§ About this task
List, in order, every code statement in the excerpt on reshaping an input tensor that starts with "inputTensor[".

── Excerpt ──

Jan 08 '25 20:01 zydjohnHotmail

The error message indicates that the input tensor's rank is incorrect. The model expects a 5-dimensional tensor, but it is receiving a 4-dimensional tensor. You need to adjust the input tensor to match the expected dimensions.

Here's how you can modify the code to reshape the input tensor correctly:

Ensure the input image is resized to the expected dimensions.
Add an extra dimension to the input tensor to match the expected rank.

Here's an example of how you can do this:



// ...existing code...
using System.Numerics.Tensors;
// ...existing code...

private Tensor<float> PreprocessImage(Bitmap image)
{
    // Resize the image to 854x480
    Bitmap resizedImage = new Bitmap(image, new Size(854, 480));

    // Convert the image to a float tensor
    Tensor<float> inputTensor = new DenseTensor<float>(new[] { 1, 3, 480, 854, 1 });

    for (int y = 0; y < 480; y++)
    {
        for (int x = 0; x < 854; x++)
        {
            Color pixel = resizedImage.GetPixel(x, y);
            inputTensor[0, 0, y, x, 0] = pixel.R / 255.0f;
            inputTensor[0, 1, y, x, 0] = pixel.G / 255.0f;
            inputTensor[0, 2, y, x, 0] = pixel.B / 255.0f;
        }
    }

    return inputTensor;
}

private void RunInference(Bitmap image)

───
── Data under study ──

Computed values

Q: What does DFT-r2SCAN give for GaIn2AsP2 (space group Imm2, No. 44)?
A: The wavenumber of the lowest-lying optical phonon at the Brillouin zone centre (negative if imaginary) is 69.85 cm^-1, the average κL at 300 K is 29.11 W m⁻¹ K⁻¹ and the average κL at 300 K (isotopically pure) is 29.35 W m⁻¹ K⁻¹.

Task: estimate the SevenNet-0 (machine-learned potential) result for Zn2CdMgO4 (space group Cmmm, No. 65).
Answer: wavenumber of the lowest-lying optical phonon at the Brillouin zone centre (negative if imaginary) -30.63 cm^-1

Q: What does PET-OMAD-S (machine-learned potential) give for Cu5Ru (space group R32, No. 155)?
A: The wavenumber of the lowest-lying optical phonon at the Brillouin zone centre (negative if imaginary) is 106.8 cm^-1.

Q: What does DFT-r2SCAN give for Au2CaGeS4 (space group I222, No. 23)?
A: The wavenumber of the lowest-lying optical phonon at the Brillouin zone centre (negative if imaginary) is 40.08 cm^-1.

Q: What does DFT-HSE06 give for Ga3IrLa (space group I4mm, No. 107)?
A: The wavenumber of the lowest-lying optical phonon at the Brillouin zone centre (negative if imaginary) is 60.26 cm^-1.

Q: What does DFT-r2SCAN give for WCo2Cu (space group I4/mmm)?
A: The wavenumber of the lowest-lying optical phonon at the Brillouin zone centre (negative if imaginary) is 149.4 cm^-1.

Q: What does DFT-HSE06 give for Al2MoTi3 (space group P-3m1, No. 164)?
A: The wavenumber of the lowest-lying optical phonon at the Brillouin zone centre (negative if imaginary) is 151.1 cm^-1.

Task: estimate the DFT-PBEsol result for Ag5Sc (space group P-62m, No. 189).
Answer: wavenumber of the lowest-lying optical phonon at the Brillouin zone centre (negative if imaginary) 74.21 cm^-1, phonon-induced electrical resistivity parallel to the basal plane at 300 K 18.61 μΩ-cm, phonon-limited resistivity along the c axis at 300 K 10.90 μΩ-cm, λe-ph 0.318 and electron mean free path λ (300 K) 9.730 nm

Q: What does DFT-r2SCAN give for ZrMn2O6 (space group P-31m) (at 10 GPa) (remark: not the ground state)?
A: The wavenumber of the lowest-lying optical phonon at the Brillouin zone centre (negative if imaginary) is 207.8 cm^-1.

Task: estimate the PET-OMAD-S (machine-learned potential) result for IrTa (space group P4/mmm, No. 123).
Answer: wavenumber of the lowest-lying optical phonon at the Brillouin zone centre (negative if imaginary) 132.0 cm^-1

Task: estimate the DFT-PBEsol result for NiAs-type vanadium monosulfide.
Answer: wavenumber of the lowest-lying optical phonon at the Brillouin zone centre (negative if imaginary) 208.0 cm^-1

Task: estimate the DFT-HSE06 result for WC-type tantalum carbide (shear strain of +3.38% between the [11-20] and [1-100] directions).
Answer: wavenumber of the lowest-lying optical phonon at the Brillouin zone centre (negative if imaginary) 504.4 cm^-1

Q: What does DFT-HSE06 give for Ba6S5Te (space group C2/m)?
A: The wavenumber of the lowest-lying optical phonon at the Brillouin zone centre (negative if imaginary) is 60.59 cm^-1.

Task: estimate the PET-OMAD-S (machine-learned potential) result for SnMgPd (space group F-43m, No. 216).
Answer: wavenumber of the lowest-lying optical phonon at the Brillouin zone centre (negative if imaginary) 151.0 cm^-1

Task: estimate the DFT-HSE06 result for NiSc2As (space group Amm2, No. 38) ((001)-plane biaxial strain: -3%, cell clamped out of plane).
Answer: wavenumber of the lowest-lying optical phonon at the Brillouin zone centre (negative if imaginary) 147.0 cm^-1

Task: estimate the DFT (LDA) result for gamma-titanium aluminide.
Answer: wavenumber of the lowest-lying optical phonon at the Brillouin zone centre (negative if imaginary) 308.6 cm^-1

Q: What does N12 give for HgNa2S2 (space group I4/mmm, No. 139)?
A: The wavenumber of the lowest-lying optical phonon at the Brillouin zone centre (negative if imaginary) is 38.21 cm^-1, the average ε∞ is 3.785, the n∞ (orientational average) is 1.945 and the birefringence Δn (ne − no) is 0.477.

Q: What does DFT-HSE06 give for vacancy-ordered double perovskite cesium hafnium bromide?
A: The wavenumber of the lowest-lying optical phonon at the Brillouin zone centre (negative if imaginary) is 22.50 cm^-1.

Q: What does DFT-PBEsol give for InZrSi2 (space group P4/mmm, No. 123)?
A: The wavenumber of the lowest-lying optical phonon at the Brillouin zone centre (negative if imaginary) is 79.43 cm^-1.

Q: What does DFT-r2SCAN give for Sn2AuInNi2 (space group P-4m2, No. 115) (in the unit cell of Cu2InAuSn2)?
A: The wavenumber of the lowest-lying optical phonon at the Brillouin zone centre (negative if imaginary) is 60.79 cm^-1.

Task: estimate the PET-MAD-S 1.6 (machine-learned potential) result for Ga4AlP3Sb2 (space group R3m).
Answer: wavenumber of the lowest-lying optical phonon at the Brillouin zone centre (negative if imaginary) 41.22 cm^-1

Q: What does DFT-r2SCAN give for GeSi5C5Sn (space group P3m1) (+0.8% biaxial strain in the (0001) plane)?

───

§ Output
inputTensor[0, 0, y, x, 0] = pixel.R / 255.0f;
inputTensor[0, 1, y, x, 0] = pixel.G / 255.0f;
inputTensor[0, 2, y, x, 0] = pixel.B / 255.0f;